Cheltenham school board president stepping down amid criticism over graduation speech

CHELTENHAM TWP., Pennsylvania (WPVI) -- The president of the Cheltenham School District Board of Directors is stepping down amid criticism about comments he made during the high school commencement ceremony.

Joel Fishbein shared a story about Frederick Douglass during the graduation earlier this month in Montgomery County, in which he described the abolitionist as having a good life despite being enslaved. The story was from a blog by historian and professor Heather Cox Richardson, which Fishbein said he reads each day.

Fishbein issued an apology in a letter later that day.

"I write to apologize for my words about Frederick Douglass in today's commencement address. I greatly diminished his situation- the fact that he was enslaved and suffered all of the indignities, danger and trauma borne of slavery (himself and for multiple generations)," Fishbein wrote. "Due to his subjugation, Frederick Douglass was not in control of his own destiny."

Fishbein said in attempting to tell Douglass' story, he was trying to encourage the graduates to take risks to create change.

"I hurt many of you on one of the most important days of your lives," his apology said.

Cheltenham School District uploaded an edited version of the graduation to YouTube, omitting the speech.

The edited video begins with this message:

"Please be advised, a section of this video has been removed because it contains material which reflects a white-washed account of the systemic, violent subjugation of generations of African Americans, and denigrates and trivializes the horrors, trials and tribulations of the enslaved as well as and those who were able to escape enslavement."

The district links to an unlisted full version which includes Fishbein's speech, but notes "a section of this video contains an inaccurate account of enslavement in American history."

On Monday, Fishbein, an attorney from Elkins Park, followed up his apology letter with his resignation.

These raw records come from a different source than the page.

DFT results

* amorphous hydrogenated silicon carbide (a-SiC:H) containing 42 at.% hydrogen (Si₄₀C₄₄H₆₀ model), reaction Si-CH3 + HCl → Si-Cl + CH4 of one molecule with one Si-CH3 bond, at a representative 1.89 Å Si–C bond, with the attacked Si coordinated by 4 C, and the leaving C by 3 H and 1 Si at 111°, 111° and 112° to that bond: r2SCAN+rVV10 (remark: this method missed its lab check on reaction energies; the glass is a bond-switching model) ΔGr (byproduct removed to the gas phase, T = 25 °C, pi = 1 bar for every gas) -1.18 eV, ΔGr (byproduct removed to the gas phase, T = 400 °C, pi = 1 bar for every gas) -1.13 eV, ΔGr (byproduct removed to the gas phase, T = 900 °C, pi = 1 bar for every gas) -1.04 eV
* carbon-doped oxide (SiCOH) with two CH3 for every three Si (amorphous Si₂₇C₁₈O₄₅H₅₄ model), reaction Si-CH3 + H2O → Si-OH + CH4 of one molecule with one Si-CH3 bond, one bond chosen as representative, 1.84 Å long, coordination 3 O + 1 C at the attacked Si and 3 H + 1 Si at the leaving C, angles to the bond at that C 110°, 111°, 111°: r2SCAN+rVV10 (remark: this method missed its lab check on reaction energies; the glass is a bond-switching model) ΔGr (byproduct removed to the gas phase, T = 25 °C, pi = 1 bar for every gas) -1.07 eV, ΔGr (byproduct removed to the gas phase, T = 400 °C, pi = 1 bar for every gas) -0.99 eV, ΔGr (byproduct removed to the gas phase, T = 900 °C, pi = 1 bar for every gas) -0.86 eV
* hybrid organosilica glass (SiCOH) with CH₂ substituted for one in four bridging oxygens (simulation cell Si₃₂C₁₆O₄₈H₃₂), reaction Si-C + NH3 → Si-NH2 + H-C of one molecule with one Si-C bond, one bond chosen as representative, 1.85 Å long, coordination 2 O + 2 C at the attacked Si and 2 H + 2 Si at the leaving C, angles to the bond at that C 110°, 110°, 111°: r2SCAN+rVV10 (remark: this method missed its lab check on reaction energies; the glass is a bond-switching model) ΔGr (T = 25 °C, pi = 1 bar for every gas) 0.67 eV, ΔGr (T = 400 °C, pi = 1 bar for every gas) 1.22 eV, ΔGr (T = 900 °C, pi = 1 bar for every gas) 1.91 eV
* amorphous SiCN:H dielectric whose H atomic fraction is 39% (represented by Si₃₆N₂₂C₂₈H₅₄), reaction Si-H + NH3 → Si-NH2 + H2 of one molecule with one Si-H bond, for a single site chosen for its low-energy transition state, bond length 1.5 Å, the Si under attack bound to 2 H, 1 N and 1 C and the departing H to 1 Si: r2SCAN+rVV10 (remark: this method missed its lab check on reaction energies; the glass is a bond-switching model) ΔGr (byproduct removed to the gas phase, T = 25 °C, pi = 1 bar for every gas) -0.55 eV, ΔGr (byproduct removed to the gas phase, T = 400 °C, pi = 1 bar for every gas) -0.44 eV, ΔGr (byproduct removed to the gas phase, T = 900 °C, pi = 1 bar for every gas) -0.35 eV
* fluorosilicate glass (SiOF) with 7% F (modelled as Si36F8O68), reaction Si-O + H2O → Si-OH + H-O of one molecule with one Si-O bond, at one 1.62 Å bond picked as typical, with the attacked Si bonded to 4 O, and the leaving O to 2 Si at an angle of 150° to the bond: r2SCAN+rVV10 (remark: this method missed its lab check on reaction energies; the glass is a bond-switching model) ΔGr (T = 25 °C, pi = 1 bar for every gas) 0.85 eV, ΔGr (T = 400 °C, pi = 1 bar for every gas) 1.45 eV, ΔGr (T = 900 °C, pi = 1 bar for every gas) 2.22 eV
* Si₂N₂O with an amorphous structure, reaction Si-N + HF → Si-F + H-N of one molecule with one Si-N bond, attack at Si bearing 2 O and 2 N, on one 1.76 Å bond picked for its low-lying product, the leaving N shared by 3 Si at 116° and 130° to the bond: r2SCAN+rVV10 (remark: this method missed its lab check on reaction energies; a learned potential made the glass; the molecule splits at another bond first; the attacked bond doesn't fully break) ΔGr (T = 25 °C, pi = 1 bar for every gas) -0.97 eV, ΔGr (T = 400 °C, pi = 1 bar for every gas) -0.37 eV, ΔGr (T = 900 °C, pi = 1 bar for every gas) 0.41 eV
* hydrogen-free silicon oxycarbide glass with 9 atomic percent carbon (simulated as Si₄₂C₁₀O₆₄), reaction Si-O + H2O → Si-OH + H-O of one molecule with one Si-O bond, attack on Si bonded to 4 O, cleaving one typical 1.61 Å bond to O that bridges 2 Si at 129°: r2SCAN+rVV10 (remark: this method missed its lab check on reaction energies; the glass is a bond-switching model; the attacked bond doesn't fully break) ΔGr (T = 25 °C, pi = 1 bar for every gas) 0.88 eV, ΔGr (T = 400 °C, pi = 1 bar for every gas) 1.50 eV, ΔGr (T = 900 °C, pi = 1 bar for every gas) 2.28 eV
* amorphous SiBCN with 8% H (modelled as Si28B24N54C8H10), reaction B-C + H2O → B-OH + H-C of one molecule with one B-C bond, at one 1.55 Å bond picked as typical, with the attacked B bonded to 2 N and 1 C, and the leaving C to 2 B and 2 Si at angles of 99°, 111° and 118° to the bond: r2SCAN+rVV10 (remark: this method missed its lab check on reaction energies; the glass is a bond-switching model; this glass's gap and easiest reactions may be those of defects) ΔGr (T = 25 °C, pi = 1 bar for every gas) 0.39 eV, ΔGr (T = 400 °C, pi = 1 bar for every gas) 1.02 eV, ΔGr (T = 900 °C, pi = 1 bar for every gas) 1.83 eV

{"compound": "CoIrSi4", "space_group": "P4/mmm", "method": "PET-OMat-S (machine-learned potential)", "C44 [GPa]": 63.16, "Voigt-Reuss-Hill Poisson ratio ν_VRH": 0.362, "polycrystalline longitudinal sound velocity [km s⁻¹]": 5.769, "polycrystalline transverse sound velocity [km s⁻¹]": 2.684, "Debye temperature ΘD from the average sound velocity [K]": 371.5}
{"compound": "tetragonal Ru8W", "space_group": "I4/mmm, tetragonal", "method": "MACE-MPA-0 (machine-learned potential)", "C44 [GPa]": 236.2, "Voigt-Reuss-Hill Poisson ratio ν_VRH": 0.262, "polycrystalline longitudinal sound velocity [km s⁻¹]": 6.716, "polycrystalline transverse sound velocity [km s⁻¹]": 3.812, "Debye temperature ΘD from the average sound velocity [K]": 520.1}
{"compound": "tetragonal SnGe3Si6", "space_group": "I-4m2, tetragonal", "method": "GFN1-xTB (tight binding)", "C44 [GPa]": 39.04, "Voigt-Reuss-Hill Poisson ratio ν_VRH": 0.310, "theoretical Vickers hardness (Hv, empirical model) [GPa]": 5.084, "polycrystalline longitudinal sound velocity [km s⁻¹]": 5.854, "polycrystalline transverse sound velocity [km s⁻¹]": 3.072, "Debye temperature ΘD from the average sound velocity [K]": 357.1}
{"compound": "trigonal NbZrC2", "space_group": "P-3m1, trigonal", "method": "PET-OMat-S (machine-learned potential)", "C44 [GPa]": 182.4, "Voigt-Reuss-Hill Poisson ratio ν_VRH": 0.228, "polycrystalline longitudinal sound velocity [km s⁻¹]": 8.112, "polycrystalline transverse sound velocity [km s⁻¹]": 4.818, "Debye temperature ΘD from the average sound velocity [K]": 690.1}
{"compound": "tetragonal HgNiPt4", "space_group": "P4/mmm, tetragonal", "method": "MACE-MPA-0 (machine-learned potential)", "C44 [GPa]": 56.98, "Voigt-Reuss-Hill Poisson ratio ν_VRH": 0.387, "polycrystalline longitudinal sound velocity [km s⁻¹]": 3.844, "polycrystalline transverse sound velocity [km s⁻¹]": 1.650, "Debye temperature ΘD from the average sound velocity [K]": 221.5}
{"compound": "CsKCa2Sb2", "space_group": "P4mm", "method": "PET-OMat-S (machine-learned potential)", "C44 [GPa]": 4.73, "Voigt-Reuss-Hill Poisson ratio ν_VRH": 0.301, "polycrystalline longitudinal sound velocity [km s⁻¹]": 2.954, "polycrystalline transverse sound velocity [km s⁻¹]": 1.577, "Debye temperature ΘD from the average sound velocity [K]": 150.8}
{"compound": "FePt4Pd4", "space_group": "I4/mmm", "method": "EAM (force field)", "C44 [GPa]": 92.96, "Voigt-Reuss-Hill Poisson ratio ν_VRH": 0.376, "polycrystalline longitudinal sound velocity [km s⁻¹]": 4.635, "polycrystalline transverse sound velocity [km s⁻¹]": 2.064, "Debye temperature ΘD from the average sound velocity [K]": 285.1}
{"compound": "Sn4SSe2Te", "space_group": "P4/mmm", "method": "PBEsol", "C44 [GPa]": 15.22, "Voigt-Reuss-Hill Poisson ratio ν_VRH": 0.272, "polycrystalline longitudinal sound velocity [km s⁻¹]": 3.901, "polycrystalline transverse sound velocity [km s⁻¹]": 2.182, "Debye temperature ΘD from the average sound velocity [K]": 241.1}
{"compound": "Sc4Ag2HgAl", "space_group": "R-3m", "system": "on the lattice of Sc4Ag2ZnAl", "method": "PET-OMat-S (machine-learned potential)", "C44 [GPa]": 30.14, "Voigt-Reuss-Hill Poisson ratio ν_VRH": 0.334, "polycrystalline longitudinal sound velocity [km s⁻¹]": 4.586, "polycrystalline transverse sound velocity [km s⁻¹]": 2.292, "Debye temperature ΘD from the average sound velocity [K]": 282.4}
{"compound": "trigonal HgCd7Se7Te", "space_group": "P3m1, trigonal", "method": "Stillinger-Weber (force field)", "C44 [GPa]": 25.22, "Voigt-Reuss-Hill Poisson ratio ν_VRH": 0.274, "polycrystalline longitudinal sound velocity [km s⁻¹]": 3.789, "polycrystalline transverse sound velocity [km s⁻¹]": 2.114, "Debye temperature ΘD from the average sound velocity [K]": 229.5}
{"compound": "Zn2SeTe", "space_group": "R3m", "method": "PET-OMat-S (machine-learned potential)", "C44 [GPa]": 20.55, "Voigt-Reuss-Hill Poisson ratio ν_VRH": 0.289, "polycrystalline longitudinal sound velocity [km s⁻¹]": 3.872, "polycrystalline transverse sound velocity [km s⁻¹]": 2.108, "Debye temperature ΘD from the average sound velocity [K]": 234.6}
{"compound": "cubic PbFeRuZr", "space_group": "F-43m, cubic", "method": "r2SCAN", "C44 [GPa]": 93.09, "Voigt-Reuss-Hill Poisson ratio ν_VRH": 0.285, "polycrystalline longitudinal sound velocity [km s⁻¹]": 5.150, "polycrystalline transverse sound velocity [km s⁻¹]": 2.825, "Debye temperature ΘD from the average sound velocity [K]": 368.0}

In this second letter, he said to repair the injury he caused to the community, it "requires actions, not just words."

"Giving up leadership of the school board is not an easy decision, but it is an important first step to help our community heal from the hurt I caused at the June 3 high school commencement ceremony," Fishbein said.

He said he was thankful for the administrators, educators, parents, fellow board members and students who showed him that he had "an enormous blind spot in my understanding of the trauma our country's history of slavery and continuing racism has inflicted."

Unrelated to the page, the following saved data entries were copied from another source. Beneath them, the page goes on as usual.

Computed values

−2%-strained Ga$_3$InSb$_4$ / VASP (HSE06, coarse mesh) / band-to-band radiative recombination coefficient B 1.08 10⁻¹⁰ cm³/s / log10 of the direct Auger recombination coefficient for holes -27.16 cm⁶/s / height of the lowest X or L conduction-band minimum 0.239 eV
TbNi4Si (space group Cmmm) / r2SCAN / formation enthalpy -0.6 eV per atom
sodium silver oxide NaAgO$_2$ (space group No. 12) / HSE06 / computed smallest direct gap 2.66 eV
AgSbF$_8$ (space group No. 2) / r2SCAN+rVV10 / computed electronic band gap 1.2 eV
cotunnite-type CaH2 (space group Pnma) / HSE06 / computed smallest direct gap 4.87 eV
Ba2HfSe4 (space group I4/mmm) / r2SCAN+rVV10 / ρ 5.93 g cm⁻³ / energy relative to competing phases 40 meV per atom / cohesive energy 5.18 eV per atom
lanthanum aluminum nitride LaAlN$_2$ (space group No. 122), (110)-oriented surface / r2SCAN+rVV10 / ionisation energy 3.4 eV
CaPdPtSi2 (space group I4mm) / r2SCAN / ρ 7.34 g cm⁻³ / energy relative to competing phases 136 meV per atom / cohesive energy 5.02 eV per atom / total density of states (TDOS) at E$_F$ 0.37 per eV per atom
intermetallic ZrNb$_4$AlSn$_2$ (space group No. 140) / PBE / formation enthalpy -0.3 eV per atom
actinium sulfide AcS (space group No. 225) / r2SCAN+rVV10 / formation enthalpy -2.3 eV per atom
BN: monolayer hexagonal BN with 2 O added, and 1 B and 2 N removed, structure 0eb589 / our DFT code (PBEsol) / energy relative to the initial configuration 2.58 eV
antiperovskite Ba3SnO (space group Pm-3m), (211) surface / PBE / vacuum work function 2.1 eV
cubic aluminum antimonide / r2SCAN+D4 / ρ 4.23 g cm⁻³ / energy relative to competing phases -242 meV per atom [experiment: density = 4.26 g/cm³ (cubic, 298 K)]
Ba-doped Al$_9$Ga$_{11}$In$_{16}$N$_{36}$ layer with a thickness of 30 nm / VASP (PBE+U) / trap energy E$_T$ − E$_V$ 1.109 eV / nonradiative electron capture barrier 0.203 eV / log₁₀ of the SRH-limited carrier lifetime -7.41 s
scandium monochloride (space group No. 166) / r2SCAN+rVV10 / volume 23 Å3/atom
Cs6LaSc(AsO4)4 (space group C2/m) / r2SCAN / band strength A of the most intense infrared absorption 2351 km/mol per formula unit / volume-normalized sum of all IR mode intensities 33.54 km/mol per Å³ / fraction of the total IR intensity in the strongest line 13 % / highest Γ-point phonon frequency without LO–TO splitting 887 cm⁻¹
Si defect model 28529f (atoms added: 1 O and 1 H, atoms removed: 1 Si, net charge: −1) / r2SCAN / energy relative to the initial configuration -2.54 eV
⅔ CN + ⅓ Sb on the Si face of 3C-SiC(111) at −2.5% strain / VASP (PBE) (remark: counted from the hydrogen-terminated face) / induced surface stress -6.05 N/m
NaVO2(OH)2 (space group P212121) / r2SCAN / magnetic moment per atom 0.0 μB/atom
LiAlSiO4 (space group Imma), (001) surface / r2SCAN / specific surface energy 1.4 J m⁻²
strontium tin selenide Sr$_3$Sn$_4$Se$_7$ (space group No. 1) / r2SCAN+rVV10 / formation enthalpy -1.3 eV per atom
intermetallic Ni$_2$RhZn$_2$ (space group No. 65) / r2SCAN / ρ 9.59 g cm⁻³ / energy relative to competing phases 54 meV per atom / cohesive energy 3.76 eV per atom / total density of states (TDOS) at E$_F$ 0.57 per eV per atom
intermetallic CsPt (space group No. 221) / PBE / formation enthalpy 0.8 eV per atom
silver nitrate (space group No. 167) / r2SCAN / ρ 4.31 g cm⁻³ / energy relative to competing phases 8 meV per atom / cohesive energy 3.53 eV per atom [experiment: AgNO3 (Pbca): density = 4.352 g/cm³ (given as specific gravity)]
BaSi$_4$O$_9$ (space group No. 188) / r2SCAN / volume 12 Å3/atom
Sr2MgMoO6 (space group I4/m) / HSE06 / computed smallest direct gap 3.58 eV [experiment: band gap = 2.7 eV (powder, diffuse reflectance)]
ZrAl3-type Pd3Tl (space group I4/mmm) / r2SCAN / computed electronic band gap 0.0 eV
La2LuYO6 (space group P21/c) / r2SCAN / computed electronic band gap 4.8 eV
YSrAsS (space group No. 160) / GW (G0W0@r2SCAN) / computed electronic band gap 1.5 eV
K7CuSc8Cl16F16 (space group Fmm2), (100) surface / r2SCAN / ionisation energy 4.7 eV
C11b CuHf$_2$, (001)-oriented surface, another cut / r2SCAN+rVV10 / vacuum work function 4.5 eV
Cu$_3$Br$_2$Cl (space group No. 44) / r2SCAN+rVV10 / formation enthalpy -0.4 eV per atom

{"compound": "L12 Ru3Nb", "system": "neutral ruthenium-on-niobium antisite defect, 32-atom cell", "method": "PBE", "N(E) within ~0.4 eV of EF [states/eV per atom]": 1.085}
{"compound": "ScZrRu3Ni3", "space_group": "P-4m2", "method": "RPBE", "N(E) within ~0.4 eV of EF [states/eV per atom]": 1.034}
{"compound": "hexagonal Laves phase Mg2Ca", "system": "neutral calcium-on-magnesium antisite defect (12-fold site), 36-atom cell", "method": "r2SCAN", "N(E) within ~0.4 eV of EF [states/eV per atom]": 0.624}
{"compound": "In2CuS4", "space_group": "I4_1/amd, no. 141", "system": "manganese replacing indium, 1 in 8", "method": "PBEsol", "remark": "doubtful", "N(E) within ~0.4 eV of EF [states/eV per atom]": 0.437, "spin polarisation near the Fermi level [%]": 6.15}
{"compound": "Cd3SSe2", "space_group": "P-3m1, no. 164", "system": "arsenic replacing sulfur, 1 in 4", "method": "LDA", "remark": "doubtful", "N(E) within ~0.4 eV of EF [states/eV per atom]": 0.274}
{"compound": "VTiO4", "space_group": "Cmmm, no. 65", "system": "neutral oxygen vacancy (next to 2 Ti and 1 V), 24-atom cell", "method": "PBEsol", "remark": "doubtful: the average over energy may be far from the value at the Fermi level itself, and can even change the other way", "N(E) within ~0.4 eV of EF [states/eV per atom]": 0.482, "spin polarisation near the Fermi level [%]": 79.79}
{"compound": "L10 PtPd", "space_group": "P4/mmm", "system": "neutral Pt vacancy, under -0.75% of biaxial strain in the (001) plane, 32-atom cell", "method": "PBE", "remark": "doubtful", "N(E) within ~0.4 eV of EF [states/eV per atom]": 1.566}
{"compound": "NbPSe", "space_group": "C2/m, no. 12", "method": "r2SCAN", "N(E) within ~0.4 eV of EF [states/eV per atom]": 0.438}
{"compound": "Pt4Te5S3", "space_group": "P3m1, no. 156", "method": "LDA", "N(E) within ~0.4 eV of EF [states/eV per atom]": 0.345}
{"compound": "CdZnCu2Ag2", "space_group": "Imm2, no. 44", "method": "WC", "N(E) within ~0.4 eV of EF [states/eV per atom]": 0.343}
{"compound": "SnTa3S6", "space_group": "P6_3/mcm, no. 193", "method": "PBE", "N(E) within ~0.4 eV of EF [states/eV per atom]": 0.256}
{"compound": "Sn2Cu5Ag", "space_group": "Amm2, no. 38", "method": "PBEsol", "N(E) within ~0.4 eV of EF [states/eV per atom]": 0.260}
{"compound": "VTiSi2", "space_group": "Pmmm, no. 47", "method": "LDA", "N(E) within ~0.4 eV of EF [states/eV per atom]": 0.681}
{"compound": "PbTaS2", "space_group": "P6_3/mmc, no. 194", "method": "LDA", "N(E) within ~0.4 eV of EF [states/eV per atom]": 0.288}
{"compound": "Ti3HfN4", "space_group": "P4/mmm, no. 123", "method": "PBEsol", "N(E) within ~0.4 eV of EF [states/eV per atom]": 0.403}
{"compound": "W2Ta4CN5", "space_group": "Pm, no. 6", "method": "WC", "N(E) within ~0.4 eV of EF [states/eV per atom]": 0.327}
{"compound": "C15 YIr2", "space_group": "Fd-3m", "system": "Zr substituting for Y, 25% Zr", "method": "PBEsol", "remark": "doubtful: the average over energy may be far from the value at the Fermi level itself, and can even change the other way", "N(E) within ~0.4 eV of EF [states/eV per atom]": 0.734}
{"compound": "NbTa3Hf2C6", "space_group": "Pm, no. 6", "method": "optB88-vdW", "N(E) within ~0.4 eV of EF [states/eV per atom]": 0.288}
{"compound": "Nb2TaTiC4", "space_group": "P4mm, no. 99", "system": "tungsten replacing niobium (site 2 of 2), 1 in 8", "method": "r²SCAN+SOC", "N(E) within ~0.4 eV of EF [states/eV per atom]": 0.326}
{"compound": "Sn2S3Te", "space_group": "P3m1, no. 156", "system": "bismuth replacing tellurium, 1 in 4", "method": "revPBE+D3(BJ)", "N(E) within ~0.4 eV of EF [states/eV per atom]": 0.287}
{"compound": "Sn2TiSe6", "space_group": "R-3, no. 148", "method": "PBE", "N(E) within ~0.4 eV of EF [states/eV per atom]": 0.461}
{"compound": "NbPBr", "space_group": "P-6m2, no. 187", "system": "neutral niobium vacancy (next to 6 Br), under -0.75% of biaxial strain in the (0001) plane, 24-atom cell", "method": "LDA", "N(E) within ~0.4 eV of EF [states/eV per atom]": 0.616}
{"compound": "NbVO4", "space_group": "I4_1md, no. 109", "system": "neutral niobium-on-vanadium antisite defect, 36-atom cell", "method": "PBEsol", "N(E) within ~0.4 eV of EF [states/eV per atom]": 0.437, "spin polarisation near the Fermi level [%]": 46.65, "total magnetic moment per cell [Bohr magnetons]": 11.29, "maximum site-projected spin moment [Bohr magnetons]": 1.366}
{"compound": "WNbCN", "space_group": "Pmma, no. 51", "method": "rSCAN", "N(E) within ~0.4 eV of EF [states/eV per atom]": 0.217}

Fishbein said the school board president is the public face of the school district and it would be inappropriate for him to remain in the role after the "particular type of pain" he caused to the community.

"I apologize most of all to the students. I am deeply sorry that my poor choice of subject matter and words inflicted further pain particularly on what should have been their joyous occasion. I am also deeply sorry for causing division and hurt in this community that I love," Fishbein said.

The nonprofit Cheltenham African American Alliance, an organization created for the educational improvement of African American and/or African Diaspora students in Cheltenham School District, met with district administrators in regards to Fishbein's speech.

In a statement, the CAAA said the speech "contained improperly characterized references to historical events involving slavery that were insensitive at best, and wholly out of line for the celebratory nature of the event."

Members of the organization were part of a community discussion last Thursday.

"CAAA cited the majority population of Black students in the school district and how parents expect leaders who are culturally competent to set the agenda for their children's success," the CAAA said.

The nonprofit said it recognized Fishbein's reputation and service on the school board as a "capable and dedicated individual with policies that are aligned with the best interests of students at large," but questioned whether this was the best leadership at such a "pivotal time in the country's reckoning with its history."

"CAAA will be championing and requesting important changes to the environment in which Black students are educated in Cheltenham and expect culturally sensitive, and competent School Board members, teachers and administrators to work along-side us to bring these much-needed improvements to the School District," the statement read.

Fishbein said he did not share his speech with anyone prior to delivering it at the graduation. He said the board will be announcing a new requirement that all graduation speeches be reviewed in advance.

While Fishbein is stepping down as president, he will remain as an active member of the board for the remainder of his term.